Today we were treated to a brilliant lecture by Professor Dimitris Bertsimas of the Sloan School at MIT, who spoke on Advances in Multistage Optimization in our Spring 2010 Speaker Series in Operations Research / Management Science at the Isenberg School at UMass Amherst. Professor Bertsimas is my "academic brother-in-law" since he is married to Professor Georgia Perakis, also a Professor at the Sloan School, whose doctoral dissertation advisor at Brown University was my dissertation advisor, Professor Stella Dafermos. Both Georgia and I have PhDs in Applied Math from Brown (with concentrations in Operations Research (O.R.)), so we are "academic sisters."
Professor Bertsimas began his lecture by recalling his conversations with Professor George Dantzig (now deceased), of Stanford University, when he visited Stanford 16 years ago. He said how much Dantzig (who is considered the Father of our field) had valued and had worked on planning under uncertainty. Above I have a photo from Bertsimas' lecture today that displays a photo of Dantzig. Professor Bertsimas discussed the challenges of stochastic programming (and probability theory) from a practical, computational perspective. He then moved on to adaptive optimization and discussed the advantages of robust optimization and some bounds that he had obtained which were not only powerful, but also surprising. He discussed applications to electric power generation, finance, and inventory management. Robust optimization "takes a deterministic view to protect yourself." The problem class in robust optimization that he focused on in his presentation is tractable and practically solvable.

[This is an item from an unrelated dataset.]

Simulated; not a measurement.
{"material": "amorphous In₄₇Sn₂₈Al₁₈Zn₇ oxide", "family": "amorphous oxide semiconductors", "design": {"base": "In", "second": "Sn", "second_percent": 28, "third": "Al", "third_percent": 18, "fourth": "Zn", "fourth_percent": 7}, "nominal_atomic_percent": {"Al": 6.91, "In": 18.04, "O": 61.61, "Sn": 10.75, "Zn": 2.69}, "method": "One cell of this glass, which learned potentials quenched from the melt and DFT then relaxed. One cell's values scatter about the glass's. Springs kept the hot anions from pairing. So fast a quench leaves more disorder than a real glass has, and the composition may really crystallise or unmix. VASP then calculated the cells in r²SCAN+rVV10 at one k-point, without spin. A cell counts as relaxed if no force is over 0.15 eV/Å. A learned potential proposes how the ions follow a strain or a field, and directions in which it slides are pinned. That can leave one cell's modulus a fifth too high. The moduli are Voigt's averages, an upper bound. Neighbours are counted within 1.32 times the cation's usual distance to its three nearest anions, and their means are over the cations. The mean bond length averages each kind of bond's median. The formation energy is from the elements' crystals and molecules, whose runs had their own cutoff and k-meshes, with no correction. The electrons' responses are plain r²SCAN's. The spectrum is of independent electrons on a finer mesh, with the empty bands raised by HSE06's shift. Tauc's line is fitted where α is 30,000 to 200,000 per cm, and no gap is given where it ends well below the cells' lowest transitions. The index is at 633 nm, from ε∞ in a finite field, with that spectrum's dispersion.", "check_against_measurements": {"summary": "Against measurements on dense films and bulk glasses of oxides and oxynitrides, this method's mean error, and its root-mean-square error in a change, were: density 1% low and 5% (45 cases); Young's modulus 18% low and 21% (29 cases); index 1% high and 3% (34 cases); dielectric constant κ 3% low and 37% (76 cases); Tauc gap 13% low and 23% (31 cases, and 1 with no value). Over amorphous materials of all sorts, they were 1% high and 2% for 50 bond lengths, and 1% high and 13% for 53 coordination numbers. No formation energy or thermal conductivity was compared.", "properties": {"density": {"bar": "met", "least_change_taken_as_resolved": "12%"}, "Young's modulus": {"bar": "missed, with an error in a change of 21% (23% among films), against a bar of 11% and 64% for predicting no change", "least_change_taken_as_resolved": "26%"}, "refractive index": {"bar": "missed, with an error in a change of 4.1% among films, against a bar of 3.5% and 19% for predicting no change", "least_change_taken_as_resolved": "7%"}, "dielectric constant κ": {"bar": "missed, with an error in a change of 37% (45% among films), against a bar of 15% and 90% for predicting no change", "least_change_taken_as_resolved": "57%"}, "mean bond length": {"bar": "missed, with an error in a change of 2.7% among films, against a bar of 2% and 22% for predicting no change", "least_change_taken_as_resolved": "4%"}, "mean coordination number": {"bar": "missed, with an error in a change of 13% (15% among films), against a bar of 10% and 69% for predicting no change", "least_change_taken_as_resolved": "17%"}}}, "atoms_in_the_cell": {"Al": 7, "In": 19, "O": 63, "Sn": 11, "Zn": 2}, "density_g_per_cm3": 6.263, "youngs_modulus_gpa": 127.243, "mean_coordination": 5.59, "mean_bond_length_angstrom": 2.078, "formation_energy_ev_per_atom": -2.016, "static_dielectric_constant": 15.503, "bulk_modulus_gpa": 119.624, "shear_modulus_gpa": 48.099, "hse06_gap_between_levels_at_gamma_ev": 2.523, "failures": [], "structure_from_the_learned_potential": {"cubic_cell_side_angstrom": 10.863, "positions_angstrom": {"Al": [[4.919, 5.437, 8.167], [0.403, 7.089, 6.332], [10.815, 5.469, 3.52], [3.625, 0.636, 5.431], [10.799, 4.934, 0.423], [8.184, 1.991, 7.648], [5.119, 10.747, 0.18]], "In": [[5.218, 2.655, 8.758], [1.64, 8.83, 4.293], [1.708, 6.313, 9.274], [8.023, 5.435, 6.658], [4.819, 5.175, 0.814], [9.489, 10.301, 2.934], [2.434, 1.308, 8.428], [6.934, 7.946, 1.366], [8.205, 10.337, 9.934], [2.306, 4.087, 5.609], [6.316, 10.013, 4.236], [4.159, 2.022, 2.807], [1.579, 10.655, 0.973], [7.623, 4.725, 9.935], [10.707, 7.909, 1.182], [10.706, 3.83, 7.826], [8.521, 2.015, 4.87], [5.389, 3.365, 5.424], [2.319, 3.134, 0.194]], "O": [[6.896, 3.975, 1.109], [5.441, 1.283, 1.203], [6.082, 2.931, 3.379], [2.14, 7.748, 6.001], [1.203, 1.334, 10.376], [2.003, 0.019, 4.923], [4.515, 4.088, 7.154], [8.279, 1.286, 0.223], [4.101, 9.941, 6.27], [2.819, 6.126, 0.24], [9.156, 5.452, 8.457], [0.291, 6.937, 4.456], [1.218, 2.385, 6.821], [10.466, 0.887, 1.616], [8.714, 2.982, 2.973], [1.452, 10.58, 7.805], [5.034, 8.849, 8.474], [0.56, 9.434, 2.606], [10.734, 9.314, 5.845], [0.954, 5.297, 6.722], [10.671, 6.519, 10.471], [3.867, 5.042, 4.507], [6.899, 1.971, 6.138], [3.257, 2.94, 9.285], [7.676, 0.521, 3.162], [6.838, 4.908, 5.047], [4.337, 1.362, 7.06], [4.738, 0.583, 9.459], [6.786, 9.888, 6.252], [7.18, 3.204, 8.566], [5.925, 5.923, 2.534], [9.052, 3.406, 6.511], [3.453, 2.434, 4.857], [8.224, 8.756, 8.303], [10.422, 1.118, 4.343], [0.943, 4.358, 9.774], [3.108, 7.723, 2.984], [1.597, 8.655, 0.235], [9.021, 5.634, 3.543], [9.331, 4.008, 0.068], [0.491, 3.349, 1.248], [0.376, 7.492, 8.104], [5.348, 4.7, 9.753], [9.757, 9.091, 10.422], [5.837, 8.379, 3.115], [4.717, 0.399, 4.047], [5.178, 7.388, 5.727], [5.155, 7.314, 0.355], [3.71, 9.986, 0.907], [0.707, 3.933, 4.037], [6.552, 9.699, 0.164], [8.873, 8.304, 2.141], [9.745, 2.134, 8.786], [7.751, 6.893, 10.41], [8.428, 9.241, 4.45], [7.268, 0.573, 8.452], [2.199, 1.411, 2.244], [0.296, 5.908, 1.89], [3.676, 3.676, 1.599], [6.475, 6.185, 7.918], [9.257, 0.579, 6.629], [9.224, 7.183, 6.224], [3.532, 6.543, 8.233]], "Sn": [[5.548, 10.647, 7.648], [0.508, 2.239, 2.958], [4.693, 6.783, 3.951], [3.835, 8.107, 6.964], [9.487, 7.412, 9.151], [7.368, 4.601, 3.104], [0.462, 0.414, 6.232], [3.34, 7.973, 0.956], [10.108, 2.116, 10.76], [8.747, 9.356, 6.434], [7.211, 1.989, 1.789]], "Zn": [[6.342, 7.68, 9.225], [9.106, 7.468, 4.131]]}}, "structure_relaxed_by_dft": {"cubic_cell_side_angstrom": 10.848, "positions_angstrom": {"Al": [[4.91, 5.436, 8.155], [0.394, 7.086, 6.32], [10.81, 5.461, 3.523], [3.613, 0.641, 5.413], [10.783, 4.925, 0.428], [8.173, 1.987, 7.636], [5.111, 10.73, 0.174]], "In": [[5.213, 2.647, 8.746], [1.639, 8.822, 4.289], [1.705, 6.327, 9.27], [8.007, 5.422, 6.655], [4.816, 5.17, 0.812], [9.479, 10.29, 2.922], [2.43, 1.288, 8.428], [6.926, 7.934, 1.369], [8.205, 10.328, 9.915], [2.309, 4.081, 5.609], [6.308, 10.003, 4.238], [4.152, 2.017, 2.794], [1.581, 10.637, 0.958], [7.612, 4.723, 9.924], [10.702, 7.901, 1.184], [10.695, 3.825, 7.821], [8.511, 2.009, 4.856], [5.382, 3.35, 5.42], [2.318, 3.146, 0.187]], "O": [[6.887, 3.972, 1.103], [5.441, 1.278, 1.192], [6.084, 2.924, 3.375], [2.136, 7.736, 5.994], [1.204, 1.329, 10.352], [1.988, 0.025, 4.924], [4.498, 4.095, 7.136], [8.268, 1.283, 0.225], [4.091, 9.932, 6.252], [2.815, 6.105, 0.245], [9.145, 5.44, 8.447], [0.291, 6.935, 4.45], [1.21, 2.369, 6.823], [10.45, 0.882, 1.61], [8.724, 2.982, 2.96], [1.447, 10.537, 7.806], [5.014, 8.845, 8.472], [0.573, 9.422, 2.595], [10.724, 9.287, 5.852], [0.946, 5.29, 6.707], [10.653, 6.51, 10.464], [3.852, 5.044, 4.492], [6.896, 1.958, 6.125], [3.256, 2.933, 9.267], [7.663, 0.524, 3.154], [6.83, 4.897, 5.043], [4.338, 1.368, 7.031], [4.706, 0.576, 9.442], [6.776, 9.861, 6.254], [7.172, 3.214, 8.538], [5.927, 5.918, 2.536], [9.048, 3.39, 6.498], [3.439, 2.435, 4.84], [8.209, 8.746, 8.299], [10.403, 1.105, 4.338], [0.94, 4.357, 9.758], [3.105, 7.718, 2.98], [1.604, 8.634, 0.197], [9.013, 5.628, 3.539], [9.316, 3.999, 0.066], [0.493, 3.346, 1.249], [0.367, 7.481, 8.092], [5.339, 4.692, 9.733], [9.767, 9.094, 10.408], [5.826, 8.374, 3.113], [4.704, 0.394, 4.028], [5.166, 7.374, 5.729], [5.151, 7.306, 0.349], [3.706, 9.973, 0.911], [0.712, 3.925, 4.038], [6.541, 9.677, 0.146], [8.86, 8.303, 2.131], [9.728, 2.121, 8.774], [7.75, 6.882, 10.415], [8.422, 9.243, 4.445], [7.242, 0.589, 8.454], [2.193, 1.403, 2.244], [0.298, 5.898, 1.891], [3.682, 3.666, 1.591], [6.466, 6.19, 7.912], [9.24, 0.562, 6.638], [9.204, 7.172, 6.214], [3.527, 6.543, 8.232]], "Sn": [[5.537, 10.634, 7.637], [0.504, 2.234, 2.954], [4.688, 6.776, 3.948], [3.824, 8.106, 6.96], [9.47, 7.402, 9.146], [7.362, 4.596, 3.102], [0.456, 0.408, 6.24], [3.335, 7.96, 0.955], [10.098, 2.112, 10.743], [8.736, 9.337, 6.428], [7.207, 1.991, 1.784]], "Zn": [[6.329, 7.679, 9.228], [9.082, 7.462, 4.117]]}}, "run_times": ["melt and quench on the learned potential PET-MAD-S 1.6 (with VASP's single points, to correct its pressure), 6 runs (99 to 104 atoms): 2,856 to 4,409 s each on 16 vCPUs (AMD EPYC, Intel Xeon).", "r²SCAN+rVV10 relaxation in VASP, 6 runs (99 to 104 atoms): 978 to 4,735 s each on 16 vCPUs (AMD EPYC).", "r²SCAN response to a field in VASP, 4 runs (99 to 104 atoms): 1,390 to 2,797 s each on 16 vCPUs (AMD EPYC, Intel Xeon).", "r²SCAN+rVV10 force constants in VASP, 4 runs (99 to 104 atoms): 1,415 to 2,017 s each on 16 vCPUs (AMD EPYC, Intel Xeon).", "r²SCAN+rVV10 elastic constants in VASP, 6 runs (99 to 104 atoms): 2,234 to 4,366 s each on 16 vCPUs (AMD EPYC, Intel Xeon).", "HSE06 levels in VASP, 4 runs (99 to 104 atoms): 311 to 611 s each on 16 vCPUs (AMD EPYC).", "r²SCAN optical spectrum in VASP, 4 runs (99 to 104 atoms): 1,412 to 1,972 s each on 16 vCPUs (AMD EPYC, Intel Xeon)."]}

The audience included faculty from Management Science, Finance, Computer Science, Economics, as well as students from many departments and guests who came even from Boston. We had a splendid lunch afterwards at the University Club with conversations that related wonderful stories about academic adventures, travels, research, and various universities (always fun to compare notes on such topics).
It was an honor to be able to host Professor Bertsimas in our Speaker Series!